GPL .net?

miguel de icaza has stirred up the unix community before with his famous unix sucks speech.
in that paper, he argued that unix needs higher-level code reuse and object-orientation. so it seems very reasonable that he wants to clone .net.

the mono project aims to implement several technologies developed by Microsoft that have now been submitted to the ECMA Standards Body.

for the time being, this is a gnome effort. in order to succeed, mono needs to attract a much wider audience, though. kde comes to mind, as do other projects like soap for apache. dave winer of userland seems to be aware of the project, lets hope they can find areas to work together.

miguel gave an interview to o’reilly where he said some interesting things about .net. With .NET, Microsoft is starting with a clean slate and building for the future. It’s a new development environment for the next 20 years.
Almost anybody could develop a compatible implementation of .NET, because what you need to know is out in the open.
I don’t think we as a community can design something that is going to be as completely thought out as .NET. It’s taken them several years already to design this, and I believe that Microsoft hired a lot of smart people to build it. It would definitely take us a lot of time and debate to get there. He doesn’t believe that the open source community needs to leapfrog .NET, but rather they should make it their own, much as Unix led to GNU/Linux.

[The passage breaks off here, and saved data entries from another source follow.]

First-principles data

Formula & System & Theory & Remark & Result \\
\hline
clean Ru(0001) surface & tetrakis(tert-butoxo)hafnium adsorbed on a full inhibitor layer of acetic acid (bound by AcOH → C2H3O2* + ½ H2; 7.6 per nm²), less one molecule per cell,, 1.57 nm² cell, gas at 10 Pa & transition-state theory on optB88-vdW//r2SCAN+rVV10 & not checked against measurements; with estimated vibrations & base-10 logarithm of the equilibrium fractional coverage of the intact adsorbate at 250 °C, without reactions -8.2 \\
clean, dimerized Si0.5Ge0.5(100) with p(2x2) dimer buckling & C atom (in C4H12NSi; bonded to 3 H and Si; one of 2 alike) of reacted SiMe2(NMe2)2 (split into C4H12NSi (on Ge and Si) and C2H6N (on Si)), coverage 0.82 per nm² & HSE06 ΔSCF on r2SCAN+rVV10 geometries & not checked against measurements; one random arrangement of the alloy; other products may be lower & C 1s core-level shift with respect to C bound to 3 H and Si in gaseous bis(dimethylamino)dimethylsilane 0.12 eV \\
reaction in which Cl2 in water oxidizes the gallium–phosphorus bond of the GaP model cluster Ga(OH)2(H2O)-PH2 & 3 further explicit waters, etchant at 1 mol/L, multistep oxidation & ωB97M-V/C-PCM//B3LYP-D4 & this method missed its lab check; includes the metal's uptake of water; the metal may hold too few waters & free energy of the pre-reaction complex with respect to the isolated reactants at 25 °C -5.7 kJ/mol; Gibbs energy of the first intermediate relative to the separated reactants (with the bond whole and no new group other than water on the metal after the oxidant has split, 25 °C) -205.4 kJ/mol; Gibbs energy of the second intermediate relative to the separated reactants (with the bond whole and no new group other than water on the metal after the oxidant has split, 25 °C) -224.8 kJ/mol; Gibbs energy of the third intermediate relative to the separated reactants (with the bond whole and a new group other than water on the metal after the oxidant has split, 25 °C) -245.6 kJ/mol; free energy of the Ga–P bond-breaking transition state TS4 relative to the isolated reactants at 25 °C -240.5 kJ/mol; ΔG(separated reactants → product complex) at 25 °C -348.5 kJ/mol \\
gas-phase reaction FeBr → Fe + Br & - & PBE0-D3(BJ) & a ground state's spin is unsure & bond dissociation enthalpy (BDE) at 298 K 287.9 kJ/mol; entropy of reaction at 298 K and 1 bar 95 J/(mol K) \\
cod adlayer on Rh(211) & 1.78 nm² cell, cod: 1,5-cyclooctadiene & RPBE//rev-vdW-DF2 & not checked against measurements & mean adsorption energy per adsorbate at 0.6 per nm² (negative values mean binding) -0.94 eV; mean adsorption energy per adsorbate at 1.1 per nm² (negative values mean binding) -0.87 eV; mean adsorption energy per adsorbate at 1.7 per nm² (negative values mean binding) -0.53 eV; mean adsorption energy per adsorbate at 2.2 per nm² (negative values mean binding) -0.28 eV; mean adsorption energy per adsorbate at 2.8 per nm² (negative values mean binding) -0.12 eV \\
an extra Ga atom in phosphosilicate glass with one P to eight Si & charge +3, Fermi level at mid-gap, mean over cells' lowest sites & DD-PBE0 on r2SCAN geometries & not checked against measurements; the glass is a bond-switching model & solution energy relative to a free Ga atom 0.44 eV \\
lone Ag ad-atom directly on TiC(100), with no layer in between & unreacted with the surface & RPBE & the same calculation in r2SCAN+rVV10 missed its lab check & adatom adsorption energy vs. free atom, sign chosen so that positive means bound 1.02 eV \\
Ge–O bond cleavage in GeH2(SiH3)-OH (a cluster model of SiGe) by HF in aqueous solution & 3 further explicit waters, etchant at 1 mol/L, associative path & ωB97M-V/SMD//B3LYP-D4 & this method missed its lab check; no saddle was found, so a constrained structure stands in for it & G(TS2) − G(separated reactants) for the Ge–O bond-breaking step at 25 °C 12.8 kJ/mol \\
low-cristobalite SiO2 (101) facet terminated by single silanols at 4.9/nm² & Hf atom (in C2H5Cl2HfO2; bonded to 2 O and 2 Cl, and to 2 O of the surface) of the adsorbed product of the step O-HfCl3* + glycol → O-HfCl2(OCH2CH2OH)* + HCl (earlier: HfCl4 binds at O-H and loses Cl as HCl), coverage 0.61 per nm² & r2SCAN+rVV10 & the product may have lower forms & shortest Hf–O bond length 1.98 Å; max. Hf-O bond distance 2.32 Å; shortest Hf–Cl bond length 2.36 Å; max. Hf-Cl bond distance 2.45 Å; d_min(Hf_ads–O_surf) 1.94 Å; largest Hf(adsorbate)–O(surface) bond distance 2.35 Å \\
Ir(111) clean surface & reaction BCl3 → BCl2* + Cl* (dissociative adsorption), 1.02 nm² cell & rev-vdW-DF2//r2SCAN+rVV10 & r2SCAN+rVV10 missed its lab check on barriers & activation energy with respect to the adsorbed reactant 0.09 eV; TS energy vs. separated reactants -0.97 eV; E_a,rev 0.33 eV; energetic span of the reaction path (largest rise from any state to a later one) 0.09 eV \\
4H-silicon carbide & pair made of a B substitutional on C and a F substitutional on C, in its lowest form at each charge & DFT-HSE06 & its two charges lie on unlike sites or axes; not checked against measurements & (+2/0) charge transition level above the VBM at -1.5% hydrostatic volume change 1.448 eV; (+2/0) charge transition level above the VBM at +1.5% hydrostatic volume change 1.457 eV; CTL (+2/0) referenced to the valence band edge, -2% in-plane biaxial strain on (001) 1.233 eV; CTL (+2/0) referenced to the valence band edge, +2% in-plane biaxial strain on (001) 1.463 eV; defect level E(+2/0) − E_v in the most stable orientation, uniaxially stressed along [100] to -1% strain 1.289 eV; defect level E(+2/0) − E_v in the most stable orientation, uniaxially stressed along [100] to +1% strain 1.401 eV \\
InGaZnO4 (amorphous, 6.9 surface OH per nm²) & Zn atom (in C2H5Zn; bonded to C, and to 2 O of the surface) of the adsorbed product of the step O-H* + ZnEt2 → O-ZnEt* + C2H6, coverage 0.86 per nm² & HSE06 ΔSCF on r2SCAN+rVV10 geometries & its lab check passed, but had no case like this; one small patch, and a learned potential made the glass; the surface is metastable, as it has a lower form; its calibration, in a metal, may not carry over; the product may have lower forms & E_B(Zn 2p3/2) (adsorbate-free surface E_vac = 0, calibrated to one experimental line) 1026.95 eV \\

dave winer has, as always, interesting commentary on mono. he argues that open source had to come about in the unix world because there are no easy ways for interop at higher levels (like com or corba provide) than the source code levels. integration is always done at the source level. this has very much truth to it, and dave goes on to argue that the focus should be on interop with .net first, source level compatibility later. a way to leverage the installed base is indeed missing. the unix culture to keep policy out has hampered any attempts to fix this.